Vienna was reached in safety, and there Madame de Staël at first determined to remain three weeks, while a courier was despatched to Wilna to obtain the Russian passport from the Emperor Alexander. The first ten days of her sojourn were marked by cloudless pleasure. Security had returned to her; and, after her late repression, varied chiefly by the Prefect of Geneva’s solemn exhortations, it was a real delight to find herself in the midst of a society where Napoleon was frankly abused. But the Emperor and Empress of Austria were at Dresden, and the official mind, left to itself, soon became frightened at the idea of sheltering the dangerous authoress. Spies were stationed at her door, and cropped up, like poisonous fungi, with silent rapidity along her path. Moreover, an order had arrived for the arrest and return of Rocca as a French officer—the fact of his wounds and inability to serve being waived in the interests of persecution. At this point one pauses to ask why, after all, Madame de Staël herself was not arrested. There seems but little doubt that the obsequiousness of the Austrian police would have been equal to the task. Perhaps Napoleon shrank from the odium of such a proceeding; perhaps he was, in reality, rather glad to be rid of Madame de Staël. This would agree with a well-known conversation which he had held four years previously with Auguste de Staël, who, going to him to plead for his mother’s recall, was told, with insolent, good-humored contempt, that the whole of Europe, except France, was open to her; that she would not be imprisoned, as then she might have some cause to complain, but that she alone could be unhappy when allowed to wander at will through every capital of Europe except Paris.

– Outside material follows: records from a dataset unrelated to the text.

Se 8.772 -9.539 -4.438
S 8.687 -14.935 -4.345
Al 4.444 -13.391 -4.289
S 0.045 -9.563 -4.281
Se -0.104 -4.021 -4.327
Se 2.651 -12.021 -3.437
Se 2.601 -6.844 -3.436
Se 5.302 -4.137 -2.704
Se 5.151 -9.533 -2.581
Zn 0.724 -8.273 -2.488
Ga 0.89 -2.579 -2.494
S 1.736 -9.587 -0.878

Zn in place of one Se atom (Al15Ga3S6Se29Zn10, charge -2), loosely relaxed in r2SCAN+rVV10:
63
Lattice="0 -10.7806 0 -5.2048 -5.3903 -10.3903 10.4429 -5.3903 -5.224" pbc="T T T"
S 3.531 -20.242 -14.75
Se 3.534 -14.863 -14.747
Se 6.052 -17.449 -13.986
Al 1.668 -16.168 -13.787
Zn 4.332 -18.88 -12.998
Ga 4.322 -13.351 -12.993
Se 0.094 -9.493 -12.999
Se 2.608 -11.827 -12.32
Se 2.628 -17.369 -12.007
Al 1.038 -13.519 -11.366
S 5.211 -9.431 -11.297
S -3.47 -14.886 -11.241
Se 5.153 -14.814 -11.228
Zn 0.891 -8.083 -11.127
Al -5.186 -15.964 -10.366
Se -0.725 -12.095 -10.385
Al 3.524 -10.578 -10.409
Se -1.015 -6.716 -10.419
Zn 1.806 -15.175 -9.829
Zn -2.575 -13.52 -9.57
Zn 5.962 -8.035 -9.617
Al 6.092 -13.343 -9.508
S 1.786 -9.491 -9.535
Al -2.616 -8.135 -9.512
Se 4.203 -6.595 -8.735
Se 4.453 -11.888 -8.608
Al 8.681 -10.813 -8.63
Se -4.286 -6.621 -8.594
Al 0.147 -5.564 -8.597
Ga 2.603 -13.683 -8.093
Se 6.996 -14.857 -7.894
Se -1.703 -9.536 -7.829
Se 6.918 -9.441 -7.763
Zn 2.556 -8.184 -7.764
Se -1.707 -14.923 -7.739
Al 5.196 -16.152 -6.983
Se 0.875 -12.039 -7.001
Al -3.499 -10.831 -6.987
Se 0.884 -6.787 -6.714
Al -0.873 -13.409 -6.131
S 3.447 -9.569 -6.114
Al 7.819 -8.036 -6.086
Zn 7.901 -13.486 -6.03
Se 3.481 -14.855 -5.94
Zn -0.818 -8.226 -5.889
Se 6.057 -12.035 -5.253
Se -2.635 -6.645 -5.264
Al 1.729 -10.674 -5.225
Se 6.139 -6.634 -5.189
Se -2.577 -12.034 -5.145
Zn 4.225 -8.099 -4.527
Se 0.033 -4.074 -4.375
Al 4.417 -13.466 -4.29
S 0.037 -9.604 -4.241
Se 2.523 -6.646 -3.577
Se 2.679 -12.013 -3.377
Se 5.09 -9.415 -2.686
Zn 0.897 -8.176 -2.593
Ga 0.898 -2.667 -2.6
Al 3.536 -5.503 -1.8
Se -0.883 -1.221 -1.762
Se -0.807 -6.652 -1.66
Se 1.663 -4.174 -0.854

Zn in place of one Se atom (Al15Ga3S6Se29Zn10, charge -4), relaxed in r2SCAN+rVV10:
63
Lattice="0 -10.7806 0 -5.2048 -5.3903 -10.3903 10.4429 -5.3903 -5.224" pbc="T T T"
Se 3.558 -14.785 -14.71
Al 1.841 -16.161 -13.879
Zn 4.373 -19.013 -13.063
Se 0.008 -14.907 -12.94
Se 2.732 -17.484 -12.124
Se 2.873 -12.097 -12.035
Ga 5.411 -12.686 -11.949
Al 1.029 -13.527 -11.282
Se 5.179 -15.104 -11.236
S 5.145 -9.442 -11.21
Zn 1.11 -8.197 -11.151
Zn 7.272 -11.505 -10.79
Se -0.798 -6.749 -10.487
Se 7.727 -17.478 -10.444
Se -0.73 -12.104 -10.431
Al 3.653 -10.813 -10.137
Al 6.752 -13.902 -9.781
Zn -2.632 -13.551 -9.681
Al -2.525 -8.133 -9.648
Se 1.728 -14.945 -9.514
S 1.881 -9.577 -9.458
Zn 5.861 -8.017 -9.526
Se -4.281 -6.696 -9.057
Se -4.438 -12.146 -8.918
Se 5.333 -12.136 -8.822
Al 8.417 -10.69 -8.838
Se 4.088 -6.648 -8.62
Al -0.033 -5.498 -8.571
Ga 2.746 -12.862 -8.137
Se -1.753 -9.547 -7.927
Se -1.864 -14.938 -7.755
Se 7.075 -15.144 -7.728
Se 6.825 -9.306 -7.672
Zn 2.441 -8.196 -7.649
Se 9.416 -11.998 -7.088
Al -3.548 -10.909 -7.142
Se 0.591 -11.98 -6.864
Al 5.11 -5.406 -6.908
Se 0.608 -6.826 -6.749
Se 3.389 -14.691 -6.135
Zn 7.849 -13.526 -6.051
Al -0.986 -13.481 -6.034
S 3.365 -9.621 -6.034
Al 7.811 -8.043 -5.963
Zn -1.414 -8.154 -5.771
Se 6.034 -12.044 -5.253
Al 1.587 -10.658 -5.162
Se 6.057 -6.653 -5.08
S 8.766 -14.937 -4.425
Al 4.36 -13.464 -4.355
Zn 4.254 -8.199 -4.417
Se 0.018 -4.096 -4.356
S -0.049 -9.482 -4.277
Se 2.544 -6.636 -3.668
Se 2.644 -12.017 -3.376
Zn 0.771 -8.02 -2.692
Se 5.31 -4.104 -2.673
Ga 0.861 -2.685 -2.608
Al 3.556 -5.508 -1.891
Se -0.959 -1.257 -1.913
S 1.71 -9.406 -1.05
Se 1.72 -4.22 -0.916
Al 0.009 -10.565 -0.229

Zn in place of one Se atom (Al15Ga3S6Se29Zn10, charge +3, atomic moments summing to 0.4 μB), relaxed in r2SCAN+rVV10:
63
Lattice="0 -10.7806 0 -5.2048 -5.3903 -10.3903 10.4429 -5.3903 -5.224" pbc="T T T"
Se 6.012 -17.466 -14.048
Al 1.733 -16.243 -13.828
Se 6.126 -12.009 -13.833
Zn 4.344 -18.966 -13.059
Ga 4.343 -13.466 -13.074
Se 2.554 -12.039 -12.288
Se 2.71 -17.438 -12.074
Al 0.825 -13.454 -11.353
S 5.215 -9.538 -11.352
Se 5.143 -14.904 -11.291
Se -3.506 -9.473 -11.212
Zn 1.025 -8.114 -11.196
Se 7.74 -12.024 -10.524
Al 3.487 -10.649 -10.526
Se 7.833 -17.378 -10.374
Se -0.864 -12.055 -10.438
Se -0.753 -6.675 -10.224
Zn -2.711 -13.524 -9.679
Zn 5.998 -8.127 -9.714
Se 1.837 -14.867 -9.605
Al 6.066 -13.478 -9.576
S 1.764 -9.601 -9.568
Al -2.561 -8.026 -9.467
Se 4.209 -6.649 -8.842
Se 4.405 -11.971 -8.67
Al 8.581 -10.905 -8.577
Al 0.06 -5.289 -8.47
Zn 3.031 -8.528 -8.017
Se 7.023 -14.871 -7.91
Ga 2.587 -13.337 -7.918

But if this explanation be accepted, it becomes difficult to account for the later persecutions of Madame de Staël at the hands of the French and Swiss police. Could it be that Savary and his underlings, through excess of zeal, interpreted their instructions with liberal severity and that Napoleon was not responsible for every individual act, but only for the angry hatred which promised approval of each and all of them?